May 15, 2017 10:38 AM EDT

By Jonathan Stempel

NEW YORK (Reuters) - Two traders who ran Nomura Holdings Inc's <8604.T> commercial mortgage-backed securities desk were charged on Monday by the U.S. Securities and Exchange Commission with lying to customers about bond prices, to boost profit and their own bonuses.

The SEC said James Im and Kee Chan fraudulently generated more than $750,000 of profit beginning in 2010 by having on numerous occasions "deliberately misled and lied to customers" whose trades they handled.

This included making up "colorful but entirely fictitious exchanges" with customers on the other side of trades, and pretending they were negotiating to buy high-priced bonds that they had already bought at lower prices, the regulator said.

The SEC said Im, 40, of Tarrytown, New York, has not settled its civil case, and invoked his constitutional right against self-incrimination when subpoenaed for documents and testimony.
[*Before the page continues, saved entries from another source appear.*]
Computed values

vdW-DF-cx predicts that SrYCuSe3 (Cmcm) has a calculated smallest valence-to-conduction band gap at the same k-point of 1.374 eV.

DFT (PBEsol) gives Hf2ZrWN4 (P3m1) a c33 of 462.7 GPa, a c44 of 122.0 GPa, a Poisson's ratio (Voigt–Reuss–Hill average) of 0.293, a polycrystalline longitudinal sound velocity of 6.078 km s⁻¹, a polycrystalline transverse sound velocity of 3.291 km s⁻¹ and a ΘD (elastic) of 490.4 K.

BEEF-vdW predicts that Y3Ag2Al (P4/mmm) has an average volume per atom of 24 A^3/atom.

HSE12 predicts that Ga2Te5 (I4/m) (uniaxially strained by +1.5% along [100]) has a calculated band-gap energy of 1.9 eV. In experiments on Ga2Te5 (I4/m), the smallest direct gap is 1.36 eV (film, optical absorption corrected for scattering).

Calculated properties

Compound, Symmetry, Case, experiment, Functional, Remark, Result
Ag2 Br8 Ir1 Tl1, "P2/m, no. 10", -, -, r2SCAN+rVV10, -, calculated monolayer bandgap Eg 0.54 eV; calculated monolayer bandgap with SOC 0.61 eV
Sc3Cu4Ge4, Immm, "(121) surface, ending in Cu over Ge", -, r²SCAN, -, surface formation energy 1.3 J/m^2
bixbyite indium oxide, "Ia-3, no. 206", C(O) center, -, PBE0, at or just beyond a band edge in HSE06, transition level ε(2+/−) measured from the VBM 3.11 eV; transition level ε(2+/−) measured down from the CBM 0.19 eV
Ga1 La1 Pd1(001) slab, "Pnma, no. 62", terminated by Ga over Pd, -, r²SCAN, -, surface formation energy 1.2 J/m^2
Hf2ON2, I4/mmm, C on N's site, -, r2SCAN with HSE06 band edges, -, unpaired-electron count n_unp at a net charge of +2 3; unpaired-electron count n_unp at a net charge of +1 2; unpaired-electron count n_unp at a net charge of 0 1; unpaired-electron count n_unp at a net charge of -1 0.00
soda niter (sodium nitrate), -, "(0001) facet, terminated by a half layer of Na over NO3, from the bulk band edges", -, r²SCAN, -, ionisation energy 6.2 eV
C49 titanium disilicide, "Cmcm, no. 63", Se at infinite dilution, -, r²SCAN, it replaces Si; with a chemical potential of -0.05 eV for the replaced atom, ΔH_sol (elemental solute reference) 1.19 eV
ZnBe2S3, Fdd2, "(010) surface, ending in ZnBeS2 over S, from the bulk band edges", -, HSE, -, ionisation energy 6.8 eV
type-II clathrate Ge, Fd-3m, "(111) surface, ending in 6 Ge over 3 Ge", "Ge (phase not stated): surface energy 0.76 J/m² (single crystal, (111) face, 1209 K)", r²SCAN, -, surface formation energy 0.8 J/m^2
GeAsTe, Pnna, -, -, r2SCAN+rVV10, -, electron affinity of an isolated layer 3.72 eV; monolayer thickness excluding van der Waals radii 3.91 angstrom; bulk layer spacing d 6.42 angstrom; minimum interlayer atom–atom distance 3.74 angstrom
zinc-blende gallium arsenide, "F-43m, no. 216", C(i) center, -, r2SCAN with HSE06 band edges, -, transition level ε(+/0) measured from the VBM 0.36 eV; transition level ε(+/0) measured down from the CBM 0.99 eV
Cu1 Ga1 O1 S1, "P2_1/c, no. 14", "H(i) center, at the allowed chemical potentials that minimize its formation energy", -, r2SCAN with HSE06 band edges, -, formation energy for EF in the middle of the band gap 1.91 eV
(Gd0.75Ho0.25)2Ti2O7, "Fd-3m, no. 227", random-alloy phase, -, r²SCAN, "The cell didn't keep the structure that is given, since the atoms of one kind of site moved 0.09 Å together, so its values are those of a distorted form", mean atomic volume 12 Å³ per atom
zinc-blende magnesium selenide(100) slab, "F-43m, no. 216", "terminated by a half layer of Mg over Se, from the bulk band edges", -, HSE, -, EA 2.5 eV
Ag2 Ba2 Co1 O2 Se2(103) slab, "I4/mmm, no. 139", terminated by a half layer of OSe2 over BaAg, -, r²SCAN, -, out-of-plane displacement of outer oxygen atoms (positive away from the slab centre) -0.56 angstrom
CdGa4As4S, R3m, "Ga vacancy, site 3a at 0 0 0.6, in the growth that favours it most", -, r2SCAN with HSE06 band edges, further charges may be stable, formation energy E_f of the defect with charge -2 for a Fermi level at the top of the valence band 3.17 eV; formation energy E_f of the defect with charge -3 for a Fermi level at the top of the valence band 4.14 eV
barium digermanate, "Cmce, no. 64", "F(O) center, lattice site 8e (0.25, 0.25, 0.25), growth environment where the defect forms most readily", -, r2SCAN with HSE06 band edges, -, formation energy for EF in the middle of the band gap -0.39 eV
In2 S5 Zn2, "P6_3mc, no. 186", -, -, r2SCAN+rVV10, -, vacuum level difference between the two sides of the monolayer 3.65 eV; monolayer thickness excluding van der Waals radii 12.60 angstrom; relaxation strain of the exfoliated layer -0.4 %; bulk layer spacing d 15.16 angstrom; minimum interlayer atom–atom distance 3.32 angstrom
gold(III) oxide, "Fdd2, no. 43", "C(O) center, at (0.02, 0.33, 0.13) on the 16b Wyckoff position", -, r2SCAN with HSE06 band edges, further charges may be stable, ZPL (h⁺ capture at q = -1) 2.07 eV; reorganisation energy λ for hole capture by a centre of charge -1 0.21 eV; mean energy of the phonons coupled to hole capture by a centre of charge -1 59 meV; lower-bound Huang-Rhys factor for capture of a hole by the defect with charge -1 3.6; classical hole capture barrier (q = -1) 4.07 eV; emission peak energy for radiative hole capture in charge state -1 1.86 eV
B1 sodium bromide(210) slab, -, "terminated by NaBr over NaBr, from the bulk band edges", -, HSE, -, ionisation energy 7.1 eV
β-lanthanum disulfide(100) slab, -, "terminated by a half layer of S over a half layer of S, LaS, LaS and S, from the bulk band edges", -, r²SCAN, -, EA 4.5 eV
monoclinic dysprosium oxide, "C2/m, no. 12", "C(O) center, 2a (0, 0, 0)", -, r2SCAN with HSE06 band edges, -, emission bandwidth at 300 K for hole capture by a center of charge -1 0.57 eV
magnesite (magnesium carbonate), "R-3c, no. 167", "Li(i) center, at the allowed chemical potentials that minimize its formation energy", -, r2SCAN with HSE06 band edges, further charges may be stable, formation energy for EF in the middle of the band gap 2.08 eV
Ca9 Cd1 O10, "C2/m, no. 12", Cd(i) center, -, r2SCAN with HSE06 band edges, further charges may be stable, unpaired-electron count n_unp at a net charge of +2 0.00; unpaired-electron count n_unp at a net charge of +1 1; unpaired-electron count n_unp at a net charge of 0 0.00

Chan, 46, of Manhasset, New York, agreed to pay $213,723, including a $150,000 civil fine, and accept a three-year industry ban to settle, without admitting wrongdoing.

Lawyers for Im and Chan did not immediately respond to requests for comment. Nomura spokeswoman Jennifer Will declined to comment.

Im and Chan were charged by the SEC as part of a federal crackdown on deceptive bond trading practices, overseen mainly by the office of U.S. Attorney Deirdre Daly in Connecticut.

Eight people have been criminally charged, including former Nomura traders Michael Gramins, Tyler Peters and Ross Shapiro, who went on trial last week in Hartford, Connecticut. Three of the eight are cooperating with prosecutors.

The first to be charged, former Jefferies Group managing director Jesse Litvak, was sentenced last month to serve two years in prison following his conviction.

Im left Nomura in December 2014 to work at Stifel Financial Inc (NYSE: SF), his current employer, industry records show.

Chan left Nomura in June 2012, and worked at UBS Group AG from September 2012 until he was fired in February 2016 for being too slow to disclose Daly's investigation into his trading at Nomura, the records show.

Stifel had no immediate comment. UBS spokeswoman Erica Chase declined to comment. Thomas Carson, a spokesman for Daly, also declined to comment.

The cases are SEC v Chan, U.S. District Court, Southern District of New York, No. 17-03605; and SEC v Im in the same court, No. 17-03613.